ASSIGNMENT. Give the number of lines in the data below that contain "average", and only that number.
= Beginning of Section =
[r²SCAN] Mg6ScY (P4/mmm): per-atom electron population of the occupied Y(4d) states = 3.1, yttrium 4d band centre (filled states only, Fermi level at zero) = -1.38 eV, per-atom electron population of the occupied Sc(3d) states = 2.3, scandium 3d band centre (filled states only, Fermi level at zero) = -1.17 eV
[r²SCAN+rVV10 shifted to the HSE06 gap] C13H9NOS (P2_1): long-wavelength refractive index = 1.96, optical dielectric constant = 3.83, optical constant n at 589 nm = 2.06, long-wavelength birefringence = 0.596, birefringence at a wavelength of 589 nm = 0.706, constringence = 10
[r²SCAN] IrRh2Y4 (R-3m): V/N = 22.6 Å³/atom
[r²SCAN] GaTi2Si3 (Amm2): density of states at the Fermi energy = 0.32 per eV per atom
[r²SCAN+U] MnFr3F6 (I4/mmm): ab-plane hole mass = 14 m0, effective mass of holes in the c direction = 0.91 m0
[r²SCAN] AgY2Ge (Amm2): per-atom electron population of the occupied Y(4d) states = 2.0, yttrium 4d band centre (filled states only, Fermi level at zero) = -2.03 eV, per-atom electron population of the occupied Ag(4d) states = 9.7, silver 4d band centre (filled states only, Fermi level at zero) = -5.48 eV, per-atom electron population of the occupied Ge(4s) states = 1.4, germanium 4s band centre (filled states only, Fermi level at zero) = -8.54 eV
[r²SCAN] Pd12CaB4 (Im-3): absorption cross section per unit volume of a small sphere in water from 400 to 700 nm = 19 μm²/μm³, absorption cross section per unit volume of a small sphere in water from 700 to 1350 nm = 5.5 μm²/μm³
[r²SCAN+rVV10] Tl2Sn3Te4 (C2/m): R at λ = 450 nm = 63 %, R at λ = 550 nm = 59 %, R at λ = 633 nm = 60 %, R at λ = 650 nm = 59 %
[r²SCAN+rVV10] Bi2Se4Cl7 (P-1): mean Bi Bader volume = 20.9 Å3, mean Se Bader volume = 27.5 Å3, mean Cl Bader volume = 30.5 Å3
[r²SCAN] Cd2CuRb3F9 (C2/m): formation enthalpy = -2.59 eV/atom
[r²SCAN] In4Sr4Ba5 (I4/m): average Bader charge of Ba = 0.91 e, average Bader charge of Sr = 1.12 e, average Bader charge of In = -2.21 e
[r²SCAN+rVV10] SnInCsCl6 (P312): formation enthalpy = -1.56 eV/atom
[r²SCAN+rVV10] NpAg2Rb2Se4 (C2/m): electron DOS effective mass = 6.4 m0, conduction-band effective DOS at room temperature = 4.1e+20 per cm³, ΔE to next CB (same spin) = 0.01 eV, hole mass = 1.1 m0, hole density-of-states effective mass = 2.6 m0, 300 K effective density of valence-band states NV = 1.1e+20 per cm³
[r²SCAN+U] ZnCoTe3O8 (C2): net magnetization = 0.00 μB per atom
[r²SCAN+U] NbCrCa2O6 (P2_1/c): mean Ca Bader volume = 11.4 Å3, mean Cr Bader volume = 7.6 Å3, mean Nb Bader volume = 8.7 Å3, mean O Bader volume = 12.6 Å3
[r²SCAN+rVV10] NaYMgCl6 (P-31c): Vzz(Na) = 0.00 ×10²¹ V/m², Vzz(Y) = 2.12 ×10²¹ V/m², η of the EFG at Y = 0.00, Vzz(Mg) = -0.018 ×10²¹ V/m², η of the EFG at Mg = 0.00, absolute value of eQV_zz/h at the magnesium nucleus = 0.085 MHz
[r²SCAN] Zn2Ni9Sc (P4/mmm): absolute value of eQV_zz/h at the zinc nucleus = 0.137 MHz, max. NQR freq. (Zn) = 0.041 MHz
[r²SCAN] LaFeCoSi2 (I-4m2): shear modulus = 77.6 GPa, Young's modulus = 181 GPa, Poisson's ratio ν = 0.17, crystallographic density Dx = 6.28 g/cc, inverse volume compressibility = 90.8 GPa, universal anisotropy index A^U = 0.64
[r²SCAN] Zn11AgMg17 (Cm): average Bader charge of Mg = 1.41 e, average Bader charge of Ag = -2.51 e, average Bader charge of Zn = -1.95 e
[r²SCAN] Mn5UP3 (Pnma): U 6d partial density of states at the Fermi level per eV per U atom = 0.29, U 5f partial density of states at the Fermi level per eV per U atom = 1.16, Mn 3d partial density of states at the Fermi level per eV per Mn atom = 0.48, P 3p partial density of states at the Fermi level per eV per P atom = 0.094
[r²SCAN] ZrNbB3 (Cmcm): elastic stiffness constant C11 = 456 GPa, elastic stiffness constant C12 = 137 GPa, elastic stiffness constant C13 = 146 GPa, elastic stiffness constant C22 = 563 GPa, elastic stiffness constant C23 = 84.6 GPa, elastic stiffness constant C33 = 559 GPa
[r²SCAN] Al10Si2O19 (Pm): elastic stiffness constant C44 = 84.6 GPa, elastic stiffness constant C55 = 68.3 GPa, elastic stiffness constant C66 = 58.9 GPa, elastic stiffness constant C15 = 9.4 GPa, elastic stiffness constant C25 = 12.3 GPa, elastic stiffness constant C35 = 23.9 GPa
[r²SCAN] Al4Zn4Ba3 (I-43m): R at λ = 450 nm = 56 %, R at λ = 550 nm = 56 %, R at λ = 633 nm = 52 %, R at λ = 650 nm = 51 %
[r²SCAN] NiFe (Pmma): mean interband ε″ (800–2500 nm) = 17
{"formula": "Al3As2Sb", "sg": "Imm2", "case": "under biaxial strain of -1% in the (001) plane", "xc": "GGA-PBEsol", "calculated minimum vertical band gap [eV]": 0.933}
{"formula": "HfSnSiGeO8", "sg": "Imm2", "xc": "GGA-PBE", "calculated minimum vertical band gap [eV]": 1.825}
{"formula": "YGa2N3", "sg": "P-3m1", "xc": "GGA-PBE", "calculated minimum vertical band gap [eV]": 1.388}
{"formula": "gallium selenide (GaSe)", "case": "2D slab", "xc": "GLLB-SC", "calculated minimum vertical band gap [eV]": 3.075}
{"formula": "GeSi2O6", "sg": "C2", "case": "under biaxial strain of +3.6% in the (010) plane", "xc": "HSE", "calculated minimum vertical band gap [eV]": 6.255}
{"formula": "LiAgF2", "sg": "R-3m", "xc": "HSE06@PBE", "calculated minimum vertical band gap [eV]": 5.037}
{"formula": "Cu4TiS4", "sg": "I-42m", "xc": "r²SCAN", "calculated minimum vertical band gap [eV]": 1.898}
{"formula": "SnSi5Ge6", "sg": "Pm", "case": "+5.4% shear strain between [010] and [100]", "xc": "HSE", "calculated minimum vertical band gap [eV]": 0.793}
{"formula": "ordered Ge0.5Sn0.5O", "case": "2D slab", "xc": "GGA-PBEsol", "calculated minimum vertical band gap [eV]": 2.812}
{"formula": "sodium niobate (NaNbO3)", "sg": "R3c", "xc": "HSE06@PBE", "calculated minimum vertical band gap [eV]": 4.568, "experiment": "NaNbO3 (Pbcm): smallest direct gap 4.45 eV (295 K, spectroscopic ellipsometry)"}
{"formula": "ordered Ge0.1Si0.9", "sg": "R3m", "xc": "GGA-PBEsol", "calculated minimum vertical band gap [eV]": 1.349}
{"formula": "Ba2TiSnO6", "sg": "P4/mmm", "xc": "HSE", "calculated minimum vertical band gap [eV]": 3.433}
{"formula": "silicon carbide (SiC)", "sg": "P3m1", "case": "under biaxial strain of +2.4% in the (10-10) plane", "xc": "GW (G0W0 from PBEsol)", "calculated minimum vertical band gap [eV]": 3.704, "experiment": "unstrained SiC (cubic, F-43m): smallest direct gap 6.0 eV (300 K)"}
{"formula": "MgCdSTe", "sg": "R3m", "case": "under biaxial strain of -1% in the (11-20) plane", "xc": "PBE0@PBE", "calculated minimum vertical band gap [eV]": 2.129}
{"formula": "cubic perovskite PZO", "case": "optimized from Pm-3m input geometry", "xc": "GGA-PBEsol", "calculated minimum vertical band gap [eV]": 2.343}
{"formula": "ordered In1.5Al0.5O3", "sg": "R3", "xc": "HSE06@PBE", "calculated minimum vertical band gap [eV]": 3.445}
{"formula": "Pt3SSe5", "sg": "P3m1", "case": "fixed Sn3SSe5 cell", "xc": "PBE0", "calculated minimum vertical band gap [eV]": 1.880}
{"formula": "ordered W0.5Mo0.5O3", "sg": "Pm", "case": "under biaxial strain of +2% in the (001) plane", "xc": "GW (G0W0 from PBE)", "calculated minimum vertical band gap [eV]": 3.988}
{"formula": "BaSrHf2O6", "sg": "P4/mmm", "xc": "RPBE", "calculated minimum vertical band gap [eV]": 4.093}
{"formula": "zinc-blende InAs", "sg": "F-43m", "case": "+4.5% shear strain between [001] and [110]", "xc": "PBE0", "remark": "doubtful: the step to a band edge, which was taken from another method's bands, may not hold here", "calculated minimum vertical band gap [eV]": 0.610, "experiment": "unstrained InAs (zinc blende, F-43m): band gap 0.36 eV"}
{"formula": "B3P2N", "sg": "Cmc2_1", "xc": "GFN1-xTB (tight binding)", "calculated minimum vertical band gap [eV]": 1.975}
{"formula": "ordered Cd0.25Zn0.75O", "sg": "P3m1", "case": "under biaxial strain of +0.75% in the (0001) plane", "xc": "HSE06@PBE", "calculated minimum vertical band gap [eV]": 1.738, "experiment": "Cd0.25Zn0.75O (alloy, P63mc): band gap 2.46 eV (film, near-band-edge luminescence)"}
{"formula": "ordered In0.5Al1.5O3", "sg": "R3", "xc": "r²SCAN", "calculated minimum vertical band gap [eV]": 4.557}
{"formula": "LiHTa2O6", "sg": "R3", "case": "pressurized to 20 GPa", "xc": "GGA-PBE", "calculated minimum vertical band gap [eV]": 3.776}
{"formula": "Ge3Sb2S3Te3", "sg": "Cm", "case": "under biaxial strain of +0.75% in the (100) plane", "xc": "r²SCAN", "calculated minimum vertical band gap [eV]": 0.667}
{"formula": "GaIn3O6", "sg": "Pm", "case": "+2% uniaxial strain along [100]", "xc": "HSE06@PBE", "calculated minimum vertical band gap [eV]": 2.567}
{"formula": "AlB3N4", "sg": "Pmm2", "xc": "HSE06@PBE", "calculated minimum vertical band gap [eV]": 4.269}
{"formula": "SiO2", "sg": "P6222", "case": "+2.4% biaxial strain in the (0001) plane, other dimensions held", "xc": "PBE0@PBE", "calculated minimum vertical band gap [eV]": 8.146, "experiment": "unstrained SiO2 (P42/mnm): optical gap 8.75 eV (single crystal, 290 K, optical absorption threshold)"}
{"formula": "BaCa2Sn3O9", "sg": "P4/mmm", "xc": "PBE0@PBE", "calculated minimum vertical band gap [eV]": 4.703}
{"formula": "ordered Ge0.75Si0.25O2", "sg": "Cmmm", "case": "+1.5% (001) biaxial strain, out-of-plane dimension fixed", "xc": "PBEsol+D3(BJ)", "calculated minimum vertical band gap [eV]": 1.809}
{"formula": "InTe", "sg": "P63/mmc", "xc": "HSE", "calculated minimum vertical band gap [eV]": 1.014, "experiment": "InTe (P63/mmc): band gap 2.1 eV (film, 1 layer, scanning tunnelling spectroscopy)"}
{"formula": "ordered HfS0.25Se1.75", "sg": "P3m1", "case": "under biaxial strain of +1% in the (0001) plane", "xc": "HSE06@PBE", "calculated minimum vertical band gap [eV]": 2.240}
= End of Section =
ANSWER TO THE EXERCISE. 2